In December I learned a very big lesson about perfectionism.
I am a member of the Maui Orchid Society. It is one of my favorite hobbies to grow orchids. They AMAZE me. Most have no soil to speak of and their roots are just dangling in the air gathering nutrients from the air and water. Most bloom once a year but when it blooms it sure is an amazing show. It is a dance to move them around so subtlely where they get sunlight, but not too much. fine-tuning its habitat so that it can express itself as it is meant to. Really-- I could go on and on about lessons learned here and its parallels to us humans.
It blows my mind! Mother Nature is truly a marvel and teacher.
At each monthly meeting, there is a section for members to showcase their orchids in the categories of Beginner, Intermediate and Advanced. So many different colors, sizes, varieties, scents. There are even some that only send out its scent at night to attract moths. I never knew about nighttime work between moths and orchids.
Then I saw it an orchid submitted by an advanced grower which was quite similar to one of the favorites I had blooming at home. It was lovely and I voted for it.
I wished though that I would have brought mine to enter as well. I loved my orchid soooo much and it just began to bloom but I thought it was not perfect enough to bring in as I am only a Beginner. ....but they have a beginner category!!!!!!
Side note: I still had fun at the meeting, learned a lot and did win one new orchid for my ever-growing collection.

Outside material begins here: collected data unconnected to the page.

Computed values

clean Cu(111), reaction [C8H17S]* + Ru(EtCp)2 → EtCp* + [C8H17S]Ru(EtCp) (Ru(EtCp)2 = bis(ethylcyclopentadienyl)ruthenium) at a full inhibitor layer of 1-octanethiol (bound by OctSH → C8H17S* + ½ H2; 6.1 per nm²), less one molecule per cell,, 1.48 nm² slab cell, gas phase at 10 Pa by transition-state theory on optB88-vdW//r2SCAN+rVV10 (remark: not checked against measurements; a higher saddle may lie on the way; an inhibitor lifts off the surface, over an unknown barrier; from a constrained structure, not a true saddle; includes a rearrangement of the surface; the top may be a constrained point on the way into the layer; with estimated vibrations) → log10 of the net rate per site in s⁻¹, ignoring competing reactions (150 °C) -37.0, log10 of the net rate per site in s⁻¹, ignoring competing reactions (250 °C) -29.1, log10 of the net rate per site in s⁻¹, ignoring competing reactions (350 °C) -23.6
amorphous Si3N4 surface with 4.3 NH2 nm⁻² and 4.3 NH nm⁻², reaction N-H* + HfCp(NMe2)3 → N-Hf(C5H5)(NMe2)2* + HNMe2 (HfCp(NMe2)3 = (cyclopentadienyl)tris(dimethylamido)hafnium) at a full inhibitor layer of trichloro(propyl)silane (bound by Si(nPr)Cl3 + H* → SiC3H7Cl2* + HCl; 2.6 per nm²), 1.16 nm² slab cell, gas phase at 10 Pa by transition-state theory on rev-vdW-DF2//r2SCAN+rVV10 (remark: not checked against measurements; from a constrained structure, not a true saddle; its edge-sharing tetrahedra may be unusually reactive; one patch of a glass that a learned potential made; the final products' energy is unknown; the slab has a lower form; with estimated vibrations) → log10 of the net rate per site in s⁻¹, ignoring competing reactions (150 °C) -38.7, log10 of the net rate per site in s⁻¹, ignoring competing reactions (250 °C) -32.2, log10 of the net rate per site in s⁻¹, ignoring competing reactions (350 °C) -27.7
amorphous SiO2 with 4.1 OH/nm², reaction O-[C6H15Si]* + MoCl5 → O-MoCl4* + [C6H15Si]Cl at a full inhibitor layer of (tert-butyl)(dimethylamino)dimethylsilane (bound by SiMe2(tBu)(NMe2) + H* → SiC6H15* + C2H7N; 2.1 per nm²), less one molecule per cell,, 1.45 nm² slab cell, gas phase at 10 Pa by transition-state theory on rev-vdW-DF2//r2SCAN+rVV10 (remark: not checked against measurements; one patch of a glass that a learned potential made; the slab has a lower form; with estimated vibrations) → log10 of the net rate per site in s⁻¹, ignoring competing reactions (250 °C) -12.1, log10 of the net rate per site in s⁻¹, ignoring competing reactions (400 °C) -9.6, log10 of the net rate per site in s⁻¹, ignoring competing reactions (550 °C) -8.0
clean W(110), reaction HfCl4 → HfCl3* + Cl* at a full inhibitor layer of (dimethylamino)dimethyl(octyl)silane (bound by SiMe2(nOct)(NMe2) → SiC11H26N* + CH3*; 1.3 per nm²), less one molecule per cell,, 1.48 nm² slab cell, gas phase at 10 Pa by transition-state theory on rev-vdW-DF2//r2SCAN+rVV10 (remark: not checked against measurements; the product can fall back, so it assumes a further step that takes 1 s; with estimated vibrations) → log10 of the net rate per site in s⁻¹, ignoring competing reactions (150 °C) 3.3, log10 of the net rate per site in s⁻¹, ignoring competing reactions (250 °C) 2.8, log10 of the net rate per site in s⁻¹, ignoring competing reactions (350 °C) 2.4
amorphous HfO2 with 6.7 OH per nm², reaction O-H* + BCl3 → O-BCl2* + HCl, 1.19 nm² cell, gas at 10 Pa by transition-state theory on optB88-vdW//r2SCAN+rVV10 (remark: r2SCAN+rVV10 missed its lab check on sticking probabilities; includes a surface proton's move; one patch of a glass that a learned potential made; the adsorbed product is no minimum; the products lie above the transition state; the saddle covers only an earlier part of the step; with estimated vibrations) → log10 of the net rate per site in s⁻¹, ignoring competing reactions (150 °C) 4.2, log10 of the net rate per site in s⁻¹, ignoring competing reactions (250 °C) 4.3, log10 of the net rate per site in s⁻¹, ignoring competing reactions (350 °C) 4.3, log10 of the net rate per site in s⁻¹, ignoring competing reactions (450 °C) 4.3
amorphous Al2O3 with 7.2 OH per nm², reaction PH3 → PH2* + H* (with the H going to the surface's O), 1.11 nm² cell, gas at 10 Pa by transition-state theory on rev-vdW-DF2//r2SCAN+rVV10 (remark: this method missed its lab check on sticking probabilities; includes a surface proton's move; one patch of a glass that a learned potential made; other bonds change too; the product can fall back, so it assumes a further step that takes 1 s; the slab has a lower form) → log10 of the net rate per site in s⁻¹, ignoring competing reactions (150 °C) -14.4, log10 of the net rate per site in s⁻¹, ignoring competing reactions (250 °C) -13.7, log10 of the net rate per site in s⁻¹, ignoring competing reactions (350 °C) -13.2, log10 of the net rate per site in s⁻¹, ignoring competing reactions (450 °C) -12.9
clean Ru(0001), reaction [C2H5O]* + HfCl4 → Cl* + [C2H5O]HfCl3* at a full inhibitor layer of ethanol (bound by EtOH → C2H5O* + ½ H2; 5.7 per nm²), less one molecule per cell,, 1.57 nm² slab cell, gas phase at 10 Pa by transition-state theory on optB88-vdW//r2SCAN+rVV10 (remark: not checked against measurements; an unconfirmed saddle; the separated products may be too high; with estimated vibrations) → log10 of the net rate per site in s⁻¹, ignoring competing reactions (150 °C) 4.1, log10 of the net rate per site in s⁻¹, ignoring competing reactions (250 °C) 3.8, log10 of the net rate per site in s⁻¹, ignoring competing reactions (350 °C) 3.4
clean TiN(100), reaction Mo(PhEt)2 → C16H19Mo* + H* (by C-H scission, on the surface's metal atoms; Mo(PhEt)2 = bis(ethylbenzene)molybdenum) at a full inhibitor layer of butanal (bound by butanal → C4H7O* + ½ H2; 5.6 per nm²), less one molecule per cell,, 1.78 nm² slab cell, gas phase at 10 Pa by transition-state theory on r2SCAN+rVV10 (remark: not checked against measurements; from a constrained structure, not a true saddle; the final products' energy is unknown; with estimated vibrations) → log10 of the net rate per site in s⁻¹, ignoring competing reactions (150 °C) -19.5, log10 of the net rate per site in s⁻¹, ignoring competing reactions (250 °C) -16.1, log10 of the net rate per site in s⁻¹, ignoring competing reactions (350 °C) -13.8
clean Mo(110), reaction [O]* + Ru(tmm)(CO)3 → [O]Ru(tmm)(CO)2* + CO (Ru(tmm)(CO)3 = tricarbonyl(trimethylenemethane)ruthenium) at a full inhibitor layer of acetic acid (bound by AcOH → C2H3O* + O* + ½ H2; 3.9 per nm²), less one molecule per cell,, 1.54 nm² slab cell, gas phase at 10 Pa by transition-state theory on optB88-vdW//r2SCAN+rVV10 (remark: not checked against measurements; from a constrained structure, not a true saddle; the product can fall back, so it assumes a further step that takes 1 s; the top may be a constrained point on the way into the layer; with estimated vibrations) → log10 of the net rate per site in s⁻¹, ignoring competing reactions (150 °C) -3.3, log10 of the net rate per site in s⁻¹, ignoring competing reactions (250 °C) -4.4, log10 of the net rate per site in s⁻¹, ignoring competing reactions (350 °C) -4.3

My favorite part is the collection of people cheering for orchids and collectively oohing and aahing at plants. It is truly a joyful evening.
I was however disappointed and for the remaining month that it bloomed I was filled with regret that I had not just TRIED. Nearly every day was a photo shoot of this orchid of mine and I marveled at how perfect she was in every way.
My next door neighbor even noticed at how often I kept saying that she could have won if I only entered her. Now please know there is also no monetary prize, no ribbon but you do receive one free orchid as a prize. It wasn't even about that but it was the fact that I simply didn't enter her to see just for fun what would have happened. I didn't think it was good enough. *big gasp
Below are some of my favorite photos of my orchid :
Through this experience, I learned that and will admit to the fact that I have been paralyzed by the belief that everything I do must be perfect. I really took some time with this lesson and applied it to many aspects of my life.
Admittedly I have had a bit of fear that the magic I see here at Unicorn Square is not good enough to share with you. That the expressions of nature I observe, messages I receive, and lessons I learn here are silly. At the same time, I am conflicted as I feel selfish for not sharing them I have a bookshelf full of notebooks of stories, adventures, and lessons I have learned here at Unicorn Square.
Last year I wanted to learn the Hawaiian language and I was not sure where to start and a dear friend of mine said "You start where you start" I am applying that to Unicorn Square. As it turns out I have many stories to tell and my favorite way to tell them is verbal, therefore, I am launching a podcast "Unicorn Square Stories" I am very excited to share it with you!
And yes, should one of my orchids be blooming for our next orchid society meeting I will bring it with me just for fun and enter her in the beginner category.
Side note: There is a difference between perfectionism and learning. I have some tutorials to watch this week before I figure out how to launch the podcast..... oh this is going to be fun.